PROBLEM STATEMENT. Give back exactly the lines of the entries below from the line with "of 0.54 eV." to the line with "No. 123) has", inclusive, and only those.

INPUT FOR THIS TASK.
==========

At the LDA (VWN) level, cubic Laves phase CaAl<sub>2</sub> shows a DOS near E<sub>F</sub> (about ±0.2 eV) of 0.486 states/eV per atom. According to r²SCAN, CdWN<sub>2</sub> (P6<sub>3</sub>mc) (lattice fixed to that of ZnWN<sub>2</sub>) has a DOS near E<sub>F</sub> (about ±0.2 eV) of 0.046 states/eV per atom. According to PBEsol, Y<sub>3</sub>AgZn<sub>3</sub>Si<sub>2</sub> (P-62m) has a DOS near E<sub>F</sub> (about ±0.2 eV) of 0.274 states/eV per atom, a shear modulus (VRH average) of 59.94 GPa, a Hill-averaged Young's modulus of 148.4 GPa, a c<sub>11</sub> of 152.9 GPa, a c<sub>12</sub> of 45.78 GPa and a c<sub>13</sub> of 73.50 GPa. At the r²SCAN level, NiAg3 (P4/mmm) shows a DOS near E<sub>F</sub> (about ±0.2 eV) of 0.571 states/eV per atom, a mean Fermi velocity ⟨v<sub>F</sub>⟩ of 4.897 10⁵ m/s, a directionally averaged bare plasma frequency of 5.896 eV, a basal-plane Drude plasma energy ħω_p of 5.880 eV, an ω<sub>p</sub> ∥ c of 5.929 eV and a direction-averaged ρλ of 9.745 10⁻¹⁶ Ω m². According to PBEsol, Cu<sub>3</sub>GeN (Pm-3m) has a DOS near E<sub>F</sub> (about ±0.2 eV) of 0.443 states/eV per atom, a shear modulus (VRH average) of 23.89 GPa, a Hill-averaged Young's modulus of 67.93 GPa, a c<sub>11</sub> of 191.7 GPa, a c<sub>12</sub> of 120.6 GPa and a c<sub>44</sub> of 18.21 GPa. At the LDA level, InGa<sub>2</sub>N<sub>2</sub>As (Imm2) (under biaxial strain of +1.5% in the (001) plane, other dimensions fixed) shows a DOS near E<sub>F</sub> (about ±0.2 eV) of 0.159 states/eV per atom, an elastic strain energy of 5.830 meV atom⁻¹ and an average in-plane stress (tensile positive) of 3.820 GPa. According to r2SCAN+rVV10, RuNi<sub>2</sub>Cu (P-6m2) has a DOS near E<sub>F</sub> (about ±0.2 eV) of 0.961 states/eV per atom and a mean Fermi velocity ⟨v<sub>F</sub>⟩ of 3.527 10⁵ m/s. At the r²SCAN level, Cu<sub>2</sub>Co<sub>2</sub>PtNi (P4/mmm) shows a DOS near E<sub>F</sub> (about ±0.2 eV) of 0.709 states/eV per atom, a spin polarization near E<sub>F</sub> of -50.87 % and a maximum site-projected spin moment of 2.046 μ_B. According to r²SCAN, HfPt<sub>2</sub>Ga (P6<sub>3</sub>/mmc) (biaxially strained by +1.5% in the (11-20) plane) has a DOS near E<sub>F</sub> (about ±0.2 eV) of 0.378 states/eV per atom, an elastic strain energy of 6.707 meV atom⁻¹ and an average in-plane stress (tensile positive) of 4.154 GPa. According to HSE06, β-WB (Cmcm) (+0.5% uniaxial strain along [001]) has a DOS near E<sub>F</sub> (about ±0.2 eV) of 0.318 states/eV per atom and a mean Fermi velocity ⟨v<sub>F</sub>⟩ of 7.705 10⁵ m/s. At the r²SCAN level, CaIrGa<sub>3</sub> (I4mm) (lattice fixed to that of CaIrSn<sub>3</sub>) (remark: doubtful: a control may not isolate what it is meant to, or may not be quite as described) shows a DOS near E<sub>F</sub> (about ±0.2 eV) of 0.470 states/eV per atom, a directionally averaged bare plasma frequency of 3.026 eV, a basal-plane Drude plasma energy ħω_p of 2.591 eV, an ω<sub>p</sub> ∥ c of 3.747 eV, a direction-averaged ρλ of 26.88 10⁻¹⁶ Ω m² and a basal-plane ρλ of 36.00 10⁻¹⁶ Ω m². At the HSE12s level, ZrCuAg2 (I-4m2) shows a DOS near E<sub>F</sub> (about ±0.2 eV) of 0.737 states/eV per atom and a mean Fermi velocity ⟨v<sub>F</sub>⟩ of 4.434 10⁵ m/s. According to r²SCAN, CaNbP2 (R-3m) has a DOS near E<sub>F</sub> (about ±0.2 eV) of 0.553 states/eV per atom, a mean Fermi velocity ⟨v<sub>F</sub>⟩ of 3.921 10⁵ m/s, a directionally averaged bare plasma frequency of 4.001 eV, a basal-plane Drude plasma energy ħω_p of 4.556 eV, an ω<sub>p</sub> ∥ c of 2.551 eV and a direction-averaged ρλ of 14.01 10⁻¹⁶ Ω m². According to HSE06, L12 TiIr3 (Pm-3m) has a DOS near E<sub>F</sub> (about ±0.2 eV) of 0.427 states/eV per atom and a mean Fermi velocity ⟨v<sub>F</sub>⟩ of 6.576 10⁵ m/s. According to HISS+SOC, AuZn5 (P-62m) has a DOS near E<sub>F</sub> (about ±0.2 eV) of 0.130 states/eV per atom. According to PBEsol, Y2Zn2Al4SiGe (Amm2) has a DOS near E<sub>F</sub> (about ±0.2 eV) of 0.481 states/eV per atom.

==========

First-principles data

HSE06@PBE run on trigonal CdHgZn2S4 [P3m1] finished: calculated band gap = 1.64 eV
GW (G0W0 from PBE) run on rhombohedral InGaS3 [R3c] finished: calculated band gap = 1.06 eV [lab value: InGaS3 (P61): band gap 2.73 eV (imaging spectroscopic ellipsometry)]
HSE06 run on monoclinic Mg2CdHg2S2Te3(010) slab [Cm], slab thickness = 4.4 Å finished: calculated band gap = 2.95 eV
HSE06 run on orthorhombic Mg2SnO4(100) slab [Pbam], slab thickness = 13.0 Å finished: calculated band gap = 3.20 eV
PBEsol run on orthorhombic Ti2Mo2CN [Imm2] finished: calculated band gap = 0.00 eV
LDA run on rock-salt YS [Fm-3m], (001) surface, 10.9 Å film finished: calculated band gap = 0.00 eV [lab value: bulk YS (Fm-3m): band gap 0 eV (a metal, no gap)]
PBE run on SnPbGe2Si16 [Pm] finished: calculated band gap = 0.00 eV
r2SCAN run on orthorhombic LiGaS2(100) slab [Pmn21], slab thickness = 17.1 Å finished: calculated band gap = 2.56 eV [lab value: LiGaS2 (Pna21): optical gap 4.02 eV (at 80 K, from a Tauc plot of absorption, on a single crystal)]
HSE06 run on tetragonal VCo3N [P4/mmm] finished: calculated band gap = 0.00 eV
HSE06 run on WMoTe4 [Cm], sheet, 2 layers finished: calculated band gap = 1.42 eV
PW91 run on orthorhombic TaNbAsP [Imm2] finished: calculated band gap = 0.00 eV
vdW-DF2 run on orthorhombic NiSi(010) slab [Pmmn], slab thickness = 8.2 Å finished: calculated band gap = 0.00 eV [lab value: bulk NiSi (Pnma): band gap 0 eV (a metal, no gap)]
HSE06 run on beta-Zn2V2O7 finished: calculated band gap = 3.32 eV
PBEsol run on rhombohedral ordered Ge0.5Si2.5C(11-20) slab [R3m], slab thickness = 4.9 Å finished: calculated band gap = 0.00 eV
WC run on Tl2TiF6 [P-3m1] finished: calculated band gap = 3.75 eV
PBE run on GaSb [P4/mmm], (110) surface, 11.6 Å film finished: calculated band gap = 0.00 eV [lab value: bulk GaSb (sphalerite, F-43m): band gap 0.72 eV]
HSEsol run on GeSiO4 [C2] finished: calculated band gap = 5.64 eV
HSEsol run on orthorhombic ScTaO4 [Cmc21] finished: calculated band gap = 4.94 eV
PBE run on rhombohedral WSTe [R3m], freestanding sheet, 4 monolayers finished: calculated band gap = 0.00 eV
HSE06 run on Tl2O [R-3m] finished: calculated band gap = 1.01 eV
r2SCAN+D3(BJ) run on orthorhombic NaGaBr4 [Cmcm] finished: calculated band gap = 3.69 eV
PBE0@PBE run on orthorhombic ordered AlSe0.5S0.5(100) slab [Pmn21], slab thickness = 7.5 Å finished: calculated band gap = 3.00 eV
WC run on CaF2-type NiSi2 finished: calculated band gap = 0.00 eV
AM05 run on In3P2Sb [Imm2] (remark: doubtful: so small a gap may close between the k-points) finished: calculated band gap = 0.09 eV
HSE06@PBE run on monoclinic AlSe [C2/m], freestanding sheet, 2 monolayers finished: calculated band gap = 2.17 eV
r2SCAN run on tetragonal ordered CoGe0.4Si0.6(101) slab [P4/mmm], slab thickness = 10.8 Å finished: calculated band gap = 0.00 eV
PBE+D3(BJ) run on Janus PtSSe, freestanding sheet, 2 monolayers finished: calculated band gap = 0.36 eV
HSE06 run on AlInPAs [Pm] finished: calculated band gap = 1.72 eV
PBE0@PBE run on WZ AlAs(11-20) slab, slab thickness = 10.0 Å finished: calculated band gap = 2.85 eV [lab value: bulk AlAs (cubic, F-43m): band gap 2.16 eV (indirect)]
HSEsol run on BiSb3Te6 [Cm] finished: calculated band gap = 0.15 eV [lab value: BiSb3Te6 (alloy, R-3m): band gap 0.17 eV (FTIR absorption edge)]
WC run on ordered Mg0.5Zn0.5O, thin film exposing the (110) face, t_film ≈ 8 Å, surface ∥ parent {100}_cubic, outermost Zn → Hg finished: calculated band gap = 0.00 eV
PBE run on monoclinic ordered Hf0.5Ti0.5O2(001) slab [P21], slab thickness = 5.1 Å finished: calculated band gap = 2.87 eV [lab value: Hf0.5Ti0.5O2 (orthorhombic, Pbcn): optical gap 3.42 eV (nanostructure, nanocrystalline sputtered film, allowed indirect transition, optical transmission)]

==========

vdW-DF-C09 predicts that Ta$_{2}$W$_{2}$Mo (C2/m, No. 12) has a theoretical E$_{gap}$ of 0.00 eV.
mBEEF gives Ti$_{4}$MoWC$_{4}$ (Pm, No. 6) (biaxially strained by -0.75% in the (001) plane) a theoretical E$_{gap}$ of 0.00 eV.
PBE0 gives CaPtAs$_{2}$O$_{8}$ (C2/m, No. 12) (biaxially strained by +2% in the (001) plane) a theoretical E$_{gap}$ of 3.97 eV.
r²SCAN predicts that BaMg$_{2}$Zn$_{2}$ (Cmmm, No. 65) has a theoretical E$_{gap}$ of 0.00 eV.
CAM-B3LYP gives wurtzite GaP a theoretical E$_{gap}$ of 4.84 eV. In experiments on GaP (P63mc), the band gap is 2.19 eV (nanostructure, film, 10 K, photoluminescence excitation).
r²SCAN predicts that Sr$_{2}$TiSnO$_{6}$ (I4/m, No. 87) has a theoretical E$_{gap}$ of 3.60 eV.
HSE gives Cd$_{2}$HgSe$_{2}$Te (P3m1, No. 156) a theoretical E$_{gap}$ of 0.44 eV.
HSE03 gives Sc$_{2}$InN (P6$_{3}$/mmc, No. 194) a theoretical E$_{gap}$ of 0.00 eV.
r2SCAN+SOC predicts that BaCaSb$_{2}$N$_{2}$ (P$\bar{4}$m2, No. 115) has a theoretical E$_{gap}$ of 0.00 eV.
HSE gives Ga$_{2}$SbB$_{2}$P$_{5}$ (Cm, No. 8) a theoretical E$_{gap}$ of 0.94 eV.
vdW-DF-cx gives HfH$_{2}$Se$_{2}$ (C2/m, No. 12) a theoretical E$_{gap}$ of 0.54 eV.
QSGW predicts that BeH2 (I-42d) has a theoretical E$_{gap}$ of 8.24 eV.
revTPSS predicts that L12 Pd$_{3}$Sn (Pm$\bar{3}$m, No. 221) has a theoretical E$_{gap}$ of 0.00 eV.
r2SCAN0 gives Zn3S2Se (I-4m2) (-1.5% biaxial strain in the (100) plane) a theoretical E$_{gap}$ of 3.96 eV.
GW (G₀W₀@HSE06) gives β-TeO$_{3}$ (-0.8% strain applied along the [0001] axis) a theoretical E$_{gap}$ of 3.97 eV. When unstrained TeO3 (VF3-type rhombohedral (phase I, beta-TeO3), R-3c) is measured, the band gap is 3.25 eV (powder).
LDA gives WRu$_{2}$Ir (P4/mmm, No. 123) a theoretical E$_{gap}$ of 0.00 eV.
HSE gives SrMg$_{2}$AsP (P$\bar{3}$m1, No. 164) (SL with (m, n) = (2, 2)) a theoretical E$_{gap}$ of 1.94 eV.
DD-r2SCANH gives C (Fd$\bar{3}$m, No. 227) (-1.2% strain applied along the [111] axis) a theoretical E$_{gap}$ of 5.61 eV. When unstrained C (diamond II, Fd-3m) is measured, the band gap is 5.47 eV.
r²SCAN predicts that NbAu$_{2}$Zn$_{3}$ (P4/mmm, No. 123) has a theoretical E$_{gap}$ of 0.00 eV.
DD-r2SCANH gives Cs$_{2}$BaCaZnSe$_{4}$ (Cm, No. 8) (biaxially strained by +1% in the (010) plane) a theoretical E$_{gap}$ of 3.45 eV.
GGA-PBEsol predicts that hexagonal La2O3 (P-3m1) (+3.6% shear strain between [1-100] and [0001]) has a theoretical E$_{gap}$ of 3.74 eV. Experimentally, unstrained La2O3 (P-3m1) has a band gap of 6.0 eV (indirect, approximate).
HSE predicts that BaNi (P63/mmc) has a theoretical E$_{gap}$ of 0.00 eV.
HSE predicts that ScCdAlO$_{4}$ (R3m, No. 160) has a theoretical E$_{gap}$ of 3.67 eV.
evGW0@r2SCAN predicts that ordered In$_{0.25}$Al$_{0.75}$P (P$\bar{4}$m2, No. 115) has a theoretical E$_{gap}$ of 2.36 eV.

==========

ANSWER TO THE PROBLEM.
vdW-DF-cx gives HfH$_{2}$Se$_{2}$ (C2/m, No. 12) a theoretical E$_{gap}$ of 0.54 eV.
QSGW predicts that BeH2 (I-42d) has a theoretical E$_{gap}$ of 8.24 eV.
revTPSS predicts that L12 Pd$_{3}$Sn (Pm$\bar{3}$m, No. 221) has a theoretical E$_{gap}$ of 0.00 eV.
r2SCAN0 gives Zn3S2Se (I-4m2) (-1.5% biaxial strain in the (100) plane) a theoretical E$_{gap}$ of 3.96 eV.
GW (G₀W₀@HSE06) gives β-TeO$_{3}$ (-0.8% strain applied along the [0001] axis) a theoretical E$_{gap}$ of 3.97 eV. When unstrained TeO3 (VF3-type rhombohedral (phase I, beta-TeO3), R-3c) is measured, the band gap is 3.25 eV (powder).
LDA gives WRu$_{2}$Ir (P4/mmm, No. 123) a theoretical E$_{gap}$ of 0.00 eV.
HSE gives SrMg$_{2}$AsP (P$\bar{3}$m1, No. 164) (SL with (m, n) = (2, 2)) a theoretical E$_{gap}$ of 1.94 eV.
DD-r2SCANH gives C (Fd$\bar{3}$m, No. 227) (-1.2% strain applied along the [111] axis) a theoretical E$_{gap}$ of 5.61 eV. When unstrained C (diamond II, Fd-3m) is measured, the band gap is 5.47 eV.
r²SCAN predicts that NbAu$_{2}$Zn$_{3}$ (P4/mmm, No. 123) has a theoretical E$_{gap}$ of 0.00 eV.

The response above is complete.